The property of independence manifests in several ways. In terms of sampling – the selection of one entity should not change the probability of any of the other entities in the sampling frame from being selected. Also, knowing the value of the measurement of a sampled entity should not inform you of the value of the measurement of any prior or subsequently selected entities of your sample.

D) Suppose you wanted to estimate the fraction of people of voting age in Colorado that believe the landmark Supreme Court decision regarding abortion (Roe v. Wade) should be overturned. (BTW: An interesting factoid I discovered in the Literature review for my Master’s Thesis was this – Only 30% of American adults could answer the question: “Roe vs. Wade was a landmark Supreme Court decision regarding what?”). You use all the names and phone numbers in all the yellow page phone books of the state. You randomly sample 1,000 people from this these phonebooks and ask them if they want Roe v. Wade overturned. Is this sampling approach a good one? What is the sampling frame? Is this an unbiased approach to sampling? Explain why or why not.

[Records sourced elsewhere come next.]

Computed values

With SOGGA, we obtain for In4C2SSe (I-4) a ΔE$_{f}$ of 0.21 eV/atom.
Calculations on NaLaTi2O6 (P4/mmm) (at 2.5 GPa) with B3LYP yield a calculated lowest direct bandgap of 3.947 eV.
Calculations on Hg2Zn5S7 (R3m) with DFT (PBEsol) yield a m$_{e}$* of 0.11 m0.
With EAM (force field), we obtain for Mo$_{4}$Cu$_{3}$ (Fmmm) (remark: doubtful: it relaxed to a cell whose proportions differ from the given one's by over 8%) a G$_{VRH}$ of 74.33 GPa, an isotropic Young's modulus in the Voigt–Reuss–Hill (VRH) scheme of 191.5 GPa, a Hill-averaged Poisson ratio of 0.288, a longitudinal wave speed c$_{L}$ in a polycrystal of 5.212 km s⁻¹, a speed of sound (shear waves, polycrystal) of 2.843 km s⁻¹ and a Debye temperature from elastic wave velocities of 384.4 K.
With DFT (r2SCAN), we obtain for ZrHg$_{2}$Sb (I$\bar{4}$m2) ((001)-plane biaxial strain: -1.6%) a unit-cell edge length a of 4.238 Å, a unit-cell parameter c of 9.826 Å, a theoretical density of 11.56 g/cm3, a mean NN distance of 2.997 Å, a shortest center-to-vertex distance in the Sb coordination polyhedron of 2.997 Å and a maximum first-shell bond length around antimony of 3.244 Å.
Calculations on Fe5Co2Pt (I-4m2) with DFT (PBEsol) (remark: doubtful: the cells may differ in a second way, such as a distortion that only some of them made, so their differences needn't come from the stated change) yield a ΔE$_{f}$ of -0.01 eV/atom.
With hybrid DFT (HSE06), we obtain for CsVCl6 (F-43m) a mean atomic volume of 35.5 A^3/atom.
In the lab, YTaO4 (P2/c) shows a volume of 12.25 Å³/atom (diffraction). With DFT (r2SCAN), we obtain for YTaO$_{4}$ (P$\bar{4}$m2) a mean atomic volume of 11.4 A^3/atom.
With DFT (r2SCAN), we obtain for CsMg$_{3}$CdP$_{3}$ (Pmm2) (keeping the CsMg$_{3}$CdAs$_{3}$ lattice) a Debye temperature from elastic wave velocities of 244.4 K.
With vdW-DF3-opt1, we obtain for Cd2HgS2Te (Cm) (remark: doubtful: it includes the strain energy of another functional's geometry) a ΔE$_{f}$ of -0.42 eV/atom.
With TASK, we obtain for PdFe$_{5}$B$_{2}$ (Immm) (NSP calculation) a DOS near E$_{F}$ (about ±0.4 eV) of 1.331 states/eV per atom.
Calculations on Nb2Cu3 (P4/nmm) with MS-PBEl yield an index of refraction n for 193 nm light of 1.257 and an extinction coefficient at 193 nm of 2.257.
Calculations on Ba$_{6}$Re$_{2}$N$_{6}$O (R$\bar{3}$) ((0001)-plane biaxial strain: +1.6%) with hybrid DFT (HSE06) yield a net magnetization of 0.00 μ_B/atom.
With PET-MAD-S 1.6 (machine-learned potential), we obtain for Hg$_{2}$MgSSe$_{2}$ (P$\bar{3}$m1) (remark: without LO-TO splitting) a maximum zone-center phonon frequency (no LO-TO splitting) of 248 cm⁻¹.
Experiment gives unstrained NpSn3 (AuCu3 type, Pm-3m) an ordered moment of 0.29 μB (for Np, from Mössbauer effect, not neutrons). With HISS, we obtain for NpSn$_{3}$ (P4/mmm) ((100)-plane biaxial strain: +1.5%) a DOS near E$_{F}$ (about ±0.4 eV) of 0.394 states/eV per atom and a maximum spin magnetic moment on a single atom of 3.875 Bohr magnetons.
Calculations on VAu$_{3}$ (Pm$\bar{3}$m) with DFT (r2SCAN) yield a net magnetization of 0.89 μ_B/atom.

No matter how carefully you take this approach you probably have some serious bias in your sample. This is probably not a good sampling approach. The sampling frame is people who have phone numbers in Colorado phone books. This is probably biased because many people don’t have land lines anymore and cell phone numbers don’t show up in phone books. One way this is almost definitely biased is that it undersamples young people and oversamples older folks. Also, some adults don’t have any phones at all. This cell phone issue is becoming increasingly problematic for polling enterprises such as Pew and Gallup.

#2) Condom manufacturing as a Bernoulli Trial

Suppose you start a condom manufacturing company. You have a method to test whether or not there are holes in your condoms (clearly this is something you might want to minimize). You have a machine that produces condoms for which you can control various settings. Suppose you test every one of your first batch of 10,000 condoms produced by this machine and 931 of them ‘fail’ the hole test.

A)Take a statistical approach to characterize the ‘effectiveness’ of your condoms based on your test results. Define your population and unknown parameter(s); find a statistic that estimates this parameter (an estimator) and the theoretical sampling distribution, mean, and standard deviation of this estimator; and use the data above as a random sampling of your product; finally, report and interpret your results and the statistical or sampling error associated with it.

The parameter I am trying to estimate is the fraction of the condoms that my machine produces that either do or don’t have holes in them. The population is all the condoms that my machine produces (this assumes that the defect rate is constant over time – probably not a good assumption but we’re going with it for the sake of simplicity). This problem is essentially identical to the Bernoulli Tack Factory problem in The Cartoon Guide. The statistic that estimates the parameter is given by: p^ = x / n , where ‘x’ is the number of condoms with holes (931), and ‘n’ is the size of the sample (10,000). Thus your estimate of the ‘defect rate’ of your condom machine is 9.31%.

For large sample sizes the sampling distribution of p^ will be approximately normal with mean equal to ‘p’ (the true population parameter value) and the standard deviation (σ aka sigma) is given by: σ = (p*(1-p)1/2 / (n)1/2 (which in this case is estimated at .0029) . Since 10,000 is pretty dang large we can say with reasonable confidence that p^ is close to 9.31%.

How close? Well we can say that there is a 68% chance that the range 9.31 +or- 0.21%

(e.g. 9.1% - 9.52%) contains the true parameter value ‘p’. We can say with 95% confidence that the range 9.31 +or- 0.42 (e.g. 8.89% - 9.74%) contains the true parameter value ‘p’.